Exercise instructions:
[A] List the names of the six Keplerian orbital elements that the provided passage gives in parentheses after their symbols.
[B] According to the provided passage, what are the position and velocity of the satellite at a given instant also called?

Provided passage:
This is a complicated question to write; I'm open to comments recommending adjustments to the wording or the scope.

When the force potential field of a 2-body system is perturbed, the Newtonian motion of the non-central body is no longer an ellipse around the central body. However, the motion's trajectory, limited in time, can be viewed as a distorted ellipse whose deformation varies with time. The position and velocity of the satellite at a given instant, also called the state vectors, can be used to uniquely define an ellipse, in the Keplerian sense, that would be the satellite trajectory if all perturbations were removed. This uniquely defined elliptical orbit has correspondingly Keplerian orbital elements: a, e, I, Ω, ω, and τ (semi-major axis, eccentricity, inclination, RAAN, argument of perigee, true anomaly). It is usually designated as the (Keplerian) osculating orbit, at the particular instant.

In a perturbed motion, in most practical cases (e.g. when the perturbating forces are small), the osculating elements a(t), e(t), I(t), Ω(t), ω(t), and τ(t) can be assumed to vary slowly (wrt to the "period" of any osculating orbital elements).

I will digress at this point and address one implicit question in the OP's Question: How can we define what is an "exact analytical solution"?

Let's assume that we are at the center of a circle and we observe a moving car whose path follows the circle. Assume that very far away we have a tree that we can use as a reference point.

  • The question to us is: when do we have an "exact analytical solution" for the position of the car?

We can resolve the "loose-end" of the definition of "exact analytical" by re-phrasing: Knowing that the car is in front of the tree at time T0, can you give the position of the car at any time T, so that the accuracy of your prediction is independent of how far T is from T0 and without knowledge of the positions at intermediate times?

Supplied information:
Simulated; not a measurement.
{"formula": "CaZnSi", "space_group": "P6_3/mmc", "property": "relaxed structure and formation energy", "method": {"name": "r²SCAN", "program": "dft", "known_error": "On alloys and other crystals with few anions or none in our tests, it missed measured formation enthalpies by 0.05 eV per atom and volumes by 1.5% on average. Its competing phases and elements may have used any of our builds. Put on one zero, their energies agreed within 0.13 meV per atom in nine of ten, but about one magnetic run in fifty ended in another state."}, "notes": ["The hull is built from a list of measured and predicted phases of these elements, in the same method. Most of those were relaxed by a learned potential and then loosely by DFT, which in a few left the potential's cell as it was.", "The states at the Fermi level are averaged over about 0.1 eV.", "The formation energy is relative to fcc Ca, hcp Zn and diamond Si."], "structure": {"cell": {"a": 4.195, "c": 8.285}, "sites": [["Ca", "2a", 0, 0, 0], ["Zn", "2c", "1/3", "2/3", 0.25], ["Si", "2d", "1/3", "2/3", 0.75]], "relaxed_in": "r²SCAN", "before_relaxation": {"source": "a calculated one from the Open Quantum Materials Database", "space_group": "P6_3mc", "cell": {"a": 4.251, "c": 7.87}, "sites": [["Ca", "2a", 0, 0, 0], ["Zn", "2b", "1/3", "2/3", 0.2461], ["Si", "2b", "1/3", "2/3", 0.759]]}}, "values": {"formation_energy_eV_per_atom": -0.53, "energy_above_hull_meV_per_atom": 0, "cohesive_energy_eV_per_atom": 3.27, "band_gap_eV": 0.0, "states_at_fermi_level_per_eV_per_atom": 0.14, "unenhanced_sommerfeld_coefficient_mJ_per_K2_per_mol_of_atoms": 0.32, "density_g_per_cm3": 3.51, "volume_Å3_per_atom": 21.04, "magnetic_order": "none", "dimensions_of_bonding": 3, "is_polar": false, "nearest_neighbours_Å": {"Zn–Si": 2.42, "Ca–Zn": 3.19}, "neighbours": {"Ca": "6 Zn at 3.19 Å and 6 Si at 3.19 Å", "Zn": "3 Si at 2.42 Å and 6 Ca at 3.19 Å", "Si": "3 Zn at 2.42 Å and 6 Ca at 3.19 Å"}, "lowest_mixture_of_other_formulas": [{"formula": "Ca3Zn4Si2", "space_group": "C2/m", "share_of_atoms": 0.5, "formation_energy_eV_per_atom": -0.433, "structure_is_from": "Alexandria"}, {"formula": "Ca3Zn2Si4", "space_group": "P-62m", "share_of_atoms": 0.5, "formation_energy_eV_per_atom": -0.519, "structure_is_from": "our own calculations"}], "energy_above_that_mixture_meV_per_atom": -53}, "notes_on_the_results": {"notes": ["DFT reaches this structure both by itself and after a learned potential has taken the relaxation's first steps. No distortion of lower symmetry was looked for, except any that an order of spins or orbitals brings, so the crystal may be unstable against one.", "The crystal's relaxation began in space group P6_3mc with 6 atoms in the primitive cell, and ended within 0.03 Å of the higher symmetry of space group P6_3/mmc.", "Learned potentials relaxed some other structures of this formula and put them higher, and DFT didn't calculate them, so one may still be lower. The nearest are in space groups Pnma and P-6m2, and are estimated to lie about 35 and 35 meV per atom higher.", "The relaxed crystal is itself among the listed phases, one from the Materials Project, and the Materials Project or the COD lists a sample in that entry's space group, which needn't be the relaxed crystal's.", "No lower state came from starting with parallel spins.", "It has no gap, as the valence and conduction bands overlap, by at least 0.48 eV."]}, "run_times": {"relaxation_and_ground_state": ["The learned potential PET-MAD, first guess at the structure, which DFT may not use (6 atoms): 10 s on 4 vCPUs (AMD EPYC).", "r²SCAN single point, 6 runs (6 atoms): from 5 s (405 k-points, light settings) to 10 s (405 k-points, spin-polarised, light settings) on 4 vCPUs (AMD EPYC), summing to 44 s.", "r²SCAN relaxation, 2 runs (6 atoms): 10 s (196 k-points, 5 steps) and 15 s (405 k-points, 6 steps) on 4 vCPUs (AMD EPYC).", "r²SCAN single point with band energies, 2 runs (6 atoms, 500 k-points): 7 s (bands at 12 k-points) and 12 s (bands at 158 k-points) on 4 vCPUs (AMD EPYC).", "r²SCAN single point with band energies (6 atoms, 500 k-points, bands at 442 k-points): 10 s on 16 vCPUs (AMD EPYC).", "Together these used 9.2 vCPU-minutes."]}}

Results in order:
[A]
- semi-major axis
- eccentricity
- inclination
- RAAN
- argument of perigee
- true anomaly

[B] The state vectors.